Would it be possible to Partition By the ID field of this view as long as there is a clause that the id is valid by date?

The update statement is quite basic although it selects against one of several possible identifiers and and ID_Type1's.

UPDATE Temp_Table t set ID = 
(SELECT DISTINCT ID FROM View_ID v
 WHERE inDate BETWEEN Start_Date and End_Date
 AND v.Identifier = (NVL(t.ID1, NVL(t.ID2, t.ID3)))
 AND v.ID_Type1 in ('Primary','Secondary'));

Thanks in advance for any advice on any aspect of my question.

Additional Info ***

After investigating and following Gordon's advice I changed the update to three updates. This reduced the overall update process 75% going from just over a minute to just over 20 seconds. Thats a big improvement but I'd like to reduce the process even more if possible.

Does anyone think that Partition By clause would help even further? If so what would be the correct method for putting this clause into an update statement. I'm honestly not sure if I understand how this clause operates.

If the UPDATE using a SELECT statement only allows for 1 value to be selected does this exclude something like the following from working?

UPDATE Temp_Table t SET t.ID = 
(SELECT DISTINCT ID,
        Row_Number () (OVER PARTITION BY ID_Type1) AS PT1
 FROM View_ID v
 WHERE inDate BETWEEN v.Start_Date and v.End_Date
 AND v.Identifier = t.ID1
 AND PT1.Row_Number = 1 )

*Solution************

I combined advice from both Responders below to dramatically improve performance. From Gordon I removed the NVL from my UPDATE and changed it to three separate updates. (I'd prefer to combine them into a case but my trials were still slow.)

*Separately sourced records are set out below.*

Relaxed point defects in PbCaBi4Nb4O18 (Cm)

Each is one defect in a periodic cell, named by the atoms that it adds and removes. Nearby atoms may have rearranged, and its site needn't be the most stable one. Unless it was free, the lattice is the bulk crystal's, which may come from another functional.

One O vacancy (Bi16Ca4Nb16O71Pb4, charge +2), loosely relaxed in r2SCAN:
111
Lattice="-11.0685 0 -0.1305 -5.4998 0 11.0956 -2.7499 12.4864 5.5478" pbc="T T T"
Pb -11 0 -0.098
Pb -5.465 0.001 -0.018
O -4.377 2.229 0.945
O -7.1 1.631 1.321
O -1.552 1.651 1.413
O -10.597 -0.001 2.279
O -5.131 0.001 2.471
O -11.315 3.918 2.533
O -5.9 3.932 2.531
Nb -10.975 2.069 2.619
Ca -8.208 0.001 2.666
Nb -5.461 2.113 2.674
Ca -2.711 0 2.86
Bi -8.04 5.103 2.948
Bi -2.485 4.986 3.142
O -3.895 2.177 3.746
O -9.41 1.925 3.775
O -12.285 1.592 3.961
O -6.845 1.632 4.063
O -12.276 6.278 4.232
O -9.492 6.267 4.225
O -3.947 6.243 4.331
O -6.745 6.291 4.277
O -3.051 0.001 5.231
O -13.303 3.907 5.223
O -10.565 8.558 5.217
O -5.01 8.561 5.309
Nb -13.784 2.085 5.376
Nb -8.214 2.335 5.421
O -7.869 4.112 5.442
Nb -10.999 10.383 5.404
Pb -11.049 0 5.513
Pb -5.46 0.001 5.54
Nb -5.463 10.38 5.495
Bi -11.127 4.975 5.769
Bi -13.844 7.504 5.774
Bi -8.318 7.476 5.812
Bi -5.529 5.07 5.877
O -9.875 2.198 6.406
O -12.641 10.237 6.41
O -4.372 2.224 6.475
O -7.126 10.258 6.495
O -12.597 1.543 6.801
O -7.178 1.536 6.821
O -9.849 10.856 6.869
O -9.646 6.188 7.011
O -12.394 6.271 7.003
O -4.303 10.836 6.962
O -4.096 6.244 7.112
O -6.856 6.321 7.091
O -10.55 0.001 7.941
O -5.08 0.002 7.988
O -11.407 3.916 7.964
O -5.874 3.92 8.037
O -14.067 8.568 8.079
O -8.65 8.557 8.083
Nb -10.947 2.09 8.178
Nb -5.435 2.086 8.239
Nb -13.724 10.417 8.166
Nb -8.211 10.374 8.221
Ca -13.734 -0.001 8.338
Bi -10.791 7.385 8.498
Bi -13.546 4.958 8.576
Bi -7.978 4.979 8.628
Bi -5.235 7.5 8.688
O -14.958 2.174 9.185
O -9.413 2.184 9.284
O -6.646 10.313 9.295
O -12.161 10.557 9.325
O -12.282 1.641 9.514
O -15.034 10.894 9.51
O -6.762 1.659 9.578
O -9.597 10.858 9.611
O -15.028 6.208 9.781
O -12.243 6.219 9.773
O -9.494 6.194 9.825
O -6.697 6.243 9.879
O -14.083 0.002 10.723
O -8.53 0 10.817
O -13.314 3.929 10.766
O -16.054 8.579 10.77
O -7.76 3.925 10.856
Nb -16.534 10.403 10.923
Nb -13.749 2.104 10.952
Nb -8.213 2.107 11.042
O -10.619 8.371 10.989
Nb -10.961 10.146 10.969
Bi -16.591 4.982 11.319
Bi -13.876 7.512 11.317
Bi -11.068 5.012 11.361
Bi -8.279 7.414 11.422
O -15.393 2.248 11.957
O -12.62 10.295 11.957
O -7.119 10.264 12.026
O -15.345 10.945 12.348
O -9.921 10.946 12.371
O -15.145 6.216 12.551
O -9.605 6.165 12.64
O -12.396 6.3 12.558
O -6.845 6.24 12.658
O -14.156 8.572 13.51
O -8.618 8.565 13.591
Nb -13.697 10.398 13.727
Nb -8.185 10.399 13.787
Ca -10.942 12.485 13.99
Bi -16.297 7.528 14.124
Bi -10.727 7.507 14.176
O -17.707 10.318 14.734
O -12.163 10.304 14.834
O -15.032 10.848 15.062
O -9.513 10.827 15.126

One Nb vacancy (Bi16Ca4Nb15O72Pb4, charge -5), relaxed in r2SCAN:
111
Lattice="-11.0685 0 -0.1305 -5.4998 0 11.0956 -2.7499 12.4864 5.5478" pbc="T T T"
Pb -10.979 0.005 -0.09
O -7.117 1.63 1.26
O -1.64 1.566 1.401
O -11.437 3.957 2.403
O -5.844 3.983 2.504
Nb -10.955 2.128 2.558
Nb -5.406 2.131 2.626
Ca -2.648 0.009 2.907
Ca -8.179 0.218 2.89
Bi -2.502 4.976 3.14
Bi -8.041 4.689 3.441
O -9.391 2.251 3.483
O -3.8 2.195 3.651
O -6.621 1.623 3.916
O -12.243 1.63 3.965
O -12.252 6.206 4.231
O -9.544 6.175 4.294
O -6.699 6.271 4.285
O -3.936 6.26 4.281
O -3.076 0.013 5.219
O -13.299 3.895 5.197
O -10.482 8.556 5.311
O -5.01 8.566 5.326
Nb -13.773 2.062 5.378
Pb -10.777 0.236 5.481
O -7.744 4.188 5.454
Nb -11 10.392 5.466
Nb -5.472 10.4 5.48
Pb -5.725 0.162 5.566
Bi -11.092 4.96 5.844
Bi -13.931 7.495 5.77
Bi -5.731 4.904 5.891
Bi -8.364 7.505 5.871
O -10.219 2.33 6.391
O -4.392 2.264 6.436
O -12.679 10.197 6.383
O -7.159 10.199 6.385
O -12.726 1.619 6.896
O -9.881 10.906 6.931
O -12.441 6.274 6.988
O -4.369 10.893 6.954
O -6.926 1.423 7.115
O -9.639 6.199 7.068
O -4.112 6.242 7.147
O -6.866 6.325 7.145
O -14.238 8.582 7.945
O -13.284 12.443 7.931
O -7.734 12.451 7.915
O -8.616 8.558 8.005
Nb -10.894 2.191 8.111
O -5.859 3.96 8.131
Nb -5.519 2.089 8.186
O -11.407 4.018 8.17
Nb -13.702 10.4 8.195
Nb -8.165 10.424 8.219
Ca -13.693 0.028 8.365
Ca -8.194 0.01 8.392
Bi -13.591 5.056 8.522
Bi -8.046 5.017 8.613
Bi -5.259 7.533 8.665
Bi -10.776 7.556 8.66
O -14.88 2.078 9.144
O -9.287 2.171 9.166
O -12.158 10.085 9.209
O -6.565 10.304 9.225
O -12.261 1.63 9.549
O -14.992 10.884 9.531
O -9.423 10.758 9.601
O -6.635 1.671 9.746
O -15.058 6.249 9.773
O -9.508 6.218 9.828
O -12.316 6.318 9.781
O -6.744 6.271 9.882
O -16.08 8.625 10.727
O -11.287 12.237 10.653
Nb -13.757 2.139 10.843
O -13.383 3.972 10.802
O -10.489 8.498 10.76
O -7.806 3.94 10.891
Nb -16.528 10.454 10.941
Pb -10.996 0.052 11.048
Nb -8.204 2.107 10.999
Nb -11.005 10.368 11.037
Bi -16.647 5.036 11.3
Bi -11.174 5.039 11.4
Bi -13.873 7.507 11.414
Bi -8.353 7.522 11.446
O -15.473 2.177 11.836
O -9.928 2.218 11.879
O -12.667 10.13 11.969
O -7.121 10.206 12.004
O -15.405 10.901 12.419
O -15.263 6.264 12.521
O -9.861 10.809 12.503
O -9.657 6.202 12.605
O -12.387 6.352 12.565
O -6.905 6.276 12.668
O -13.302 12.464 13.492
O -8.598 8.535 13.578
O -14.19 8.556 13.578
O -7.681 12.379 13.624
Nb -13.717 10.41 13.726
Nb -8.118 10.39 13.807
Bi -16.292 7.467 14.137
Bi -10.797 7.47 14.165
O -17.647 10.159 14.761
O -12.134 10.277 14.761
O -15 10.813 15.112
O -9.455 10.807 15.16
O -16.842 12.407 16.244
O -11.317 12.463 16.259

One Nb vacancy (Bi16Ca4Nb15O72Pb4, charge -4, atomic moments summing to 0.9 μB), loosely relaxed in r2SCAN:
111
Lattice="-11.0685 0 -0.1305 -5.4998 0 11.0956 -2.7499 12.4864 5.5478" pbc="T T T"
Pb -10.98 0.004 -0.08
O -7.12 1.64 1.299
O -1.626 1.565 1.382
O -11.441 3.948 2.422
O -5.875 3.947 2.549
Nb -10.957 2.124 2.563
Nb -5.379 2.118 2.631
Ca -2.64 0.006 2.899
Ca -8.175 0.208 2.918
Bi -2.512 5 3.123
Bi -8.064 4.706 3.426
O -9.385 2.236 3.478
O -3.767 2.227 3.622
O -6.511 1.499 3.992
O -12.267 1.603 3.975
O -12.263 6.218 4.235
O -9.552 6.195 4.307
O -6.717 6.285 4.283
O -3.948 6.263 4.28
O -3.26 0.008 5.204
O -13.317 3.921 5.224
O -10.496 8.568 5.318
O -5.004 8.572 5.32
Nb -13.772 2.105 5.364
O -7.751 4.188 5.436
Pb -10.78 0.236 5.493
Nb -10.998 10.401 5.49
Nb -5.465 10.401 5.471
Pb -5.669 0.144 5.63
Bi -11.086 4.978 5.845
Bi -13.931 7.49 5.769
Bi -5.745 4.91 5.872
Bi -8.368 7.515 5.872
O -10.232 2.331 6.393
O -4.407 2.287 6.408
O -12.684 10.208 6.394
O -7.153 10.199 6.382
O -12.747 1.596 6.871
O -4.358 10.896 6.946
O -6.879 1.369 7.046
O -12.44 6.281 6.998
O -9.887 10.909 6.964
O -9.641 6.209 7.073
O -4.111 6.241 7.149
O -6.872 6.328 7.144
O -13.301 12.45 7.922
O -7.696 12.447 7.884
O -14.231 8.593 7.975
O -8.64 8.585 8.03
Nb -10.907 2.192 8.112
O -5.869 3.954 8.132
Nb -5.488 2.104 8.188
O -11.421 4.017 8.172
Nb -13.703 10.407 8.205
Nb -8.137 10.433 8.22
Ca -13.687 0.014 8.368
Ca -8.192 0.017 8.373
Bi -13.593 5.051 8.524
Bi -8.056 5.015 8.614
Bi -5.263 7.513 8.651
Bi -10.79 7.554 8.651
O -14.903 2.056 9.136
O -9.302 2.176 9.166
O -12.127 10.134 9.198
O -6.527 10.268 9.196
O -12.282 1.632 9.549
O -15.005 10.911 9.546
O -6.663 1.639 9.68
O -9.313 10.869 9.68
O -15.065 6.239 9.781
O -9.527 6.209 9.833
O -12.317 6.309 9.794
O -6.754 6.268 9.882
O -10.468 8.529 10.729
O -11.295 12.248 10.673
O -13.389 3.956 10.799
O -16.088 8.598 10.75
Nb -13.747 2.122 10.875
O -7.79 3.925 10.867
Nb -16.533 10.411 10.931
Pb -10.983 0.042 11.041
Nb -8.205 2.098 10.988
Nb -11 10.385 11.04
Bi -16.641 5.035 11.301
Bi -11.179 5.038 11.387
Bi -13.875 7.495 11.42
Bi -8.354 7.511 11.425
O -15.478 2.184 11.837
O -9.918 2.226 11.893
O -12.641 10.131 11.985
O -7.134 10.167 11.982
O -15.416 10.91 12.397
O -15.262 6.258 12.536
O -9.832 10.83 12.496
O -9.66 6.197 12.603
O -12.385 6.344 12.572
O -6.903 6.277 12.664
O -7.646 12.368 13.504
O -13.318 12.465 13.499
O -8.586 8.523 13.587
O -14.2 8.563 13.571
Nb -13.722 10.412 13.732
Nb -8.119 10.362 13.801
Bi -16.3 7.475 14.138
Bi -10.811 7.466 14.157
O -17.652 10.2 14.767
O -12.138 10.275 14.762
O -15.002 10.811 15.12
O -9.45 10.823 15.144
O -11.321 12.466 16.249
O -16.835 12.419 16.264

One Bi vacancy (Bi15Ca4Nb16O72Pb4, charge -3), loosely relaxed in r2SCAN:
111
Lattice="-11.0685 0 -0.1305 -5.4998 0 11.0956 -2.7499 12.4864 5.5478" pbc="T T T"
O -7.119 1.636 1.356
O -1.593 1.645 1.421
O -5.038 0.016 2.411
O -10.585 0.053 2.375
O -5.837 3.939 2.494
O -11.398 3.96 2.451
Nb -10.967 2.111 2.621
Nb -5.434 2.117 2.673
Ca -8.206 0.009 2.828
Ca -2.675 0.004 2.908
Bi -8.177 5.072 3.003
Bi -2.447 5.071 3.088
O -3.855 2.149 3.729
O -9.392 2.227 3.675
O -6.733 1.647 4.041
O -12.271 1.681 3.988
O -6.761 6.273 4.232
O -12.4 6.272 4.319
O -4.024 6.267 4.256
O -9.463 6.067 4.433
O -8.574 0.016 5.168
O -13.392 3.914 5.28
O -5.065 8.569 5.308
Nb -13.776 2.108 5.396
O -7.719 3.887 5.37
Nb -10.984 10.289 5.439
Nb -8.224 2.097 5.468
Nb -5.464 10.377 5.481
Pb -13.718 12.472 5.482
Pb -8.224 12.468 5.544
Bi -13.818 7.43 5.649
Bi -11.09 5.099 5.669
Bi -8.411 7.431 5.739
O -10.602 8.524 5.689
Bi -5.591 5.018 5.789
O -9.916 2.236 6.412
O -12.706 10.316 6.382
O -7.151 10.259 6.437
O -4.409 2.206 6.452
O -12.653 1.607 6.879
O -7.111 1.558 6.944
O -9.863 10.94 6.898
O -4.099 6.203 7.031
O -12.395 6.32 7.031
O -6.902 6.264 7.007
O -4.34 10.871 6.97
O -9.663 6.198 7.091
O -11.388 3.93 8.123
O -5.863 3.924 8.057
O -14.135 8.55 8.072
O -8.627 8.559 8.105
Nb -10.962 2.107 8.188
Nb -5.425 2.098 8.249
Nb -13.722 10.365 8.155
Nb -8.198 10.38 8.207
Bi -13.522 4.991 8.545
Bi -8.023 5.002 8.606
Bi -10.794 7.487 8.552
Bi -5.228 7.479 8.604
O -9.375 2.13 9.226
O -14.918 2.192 9.168
O -12.136 10.343 9.198
O -6.621 10.339 9.27
O -15.018 10.866 9.522
O -12.257 1.617 9.555
O -6.715 1.637 9.616
O -9.489 10.857 9.587
O -15.055 6.206 9.703
O -9.494 6.229 9.837
O -12.263 6.256 9.804
O -6.734 6.281 9.808
O -14.081 0.041 10.716
O -13.274 3.907 10.741
O -16.094 8.561 10.666
O -8.548 0.008 10.783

From Eggi, I looked working with some kind of Materialized view that I can actually index myself and settled on a WITH Clause.

UPDATE Temp_Table t set ID = 
(WITH IDs AS (SELECT /*+ materialize */ DISTINCT ID, Identifier FROM View_ID v
 WHERE inDate BETWEEN Start_Date and End_Date
 AND v.Identifier = ID1)
 SELECT g.ID FROM IDs g
 WHERE g.Identifier = t.ID1;

Thanks again.


Solution

  • It is very hard to imagine how windows/analytic functions would help with this update. I do highly recommend that you learn them, but not for this purpose.

    Perhaps the suggestion was for partitioning the table space, used for the table. Note that this is very different from the "partition by" statement, which usually refers to window/analytic functions. Tablespace partitioning might help performance. However, here is something else you can try.

    I think your problem is the join between the temp table and the view. Presumably, you are creating the temporary table. You should add in a new column, say UsedID, with the definition:

    coalesce(t.ID1, t.ID2, t.ID3) as UsedId
    

    The "WHERE" clause in the update would then be:

    WHERE inDate BETWEEN Start_Date and End_Date AND
          v.Identifier = t.UsedId AND
          v.ID_Type1 in ('Primary', 'Secondary')
    

    I suspect that the performance problem is the use of NVL in the join, which interferes with optimization strategies.

    In response to your comment . . . your original query would have the same problem as this version. Perhaps the logic you want is:

    WHERE inDate BETWEEN Start_Date and End_Date AND
          v.Identifier in (t.ID1, t.ID2, t.ID3) AND
          v.ID_Type1 in ('Primary', 'Secondary')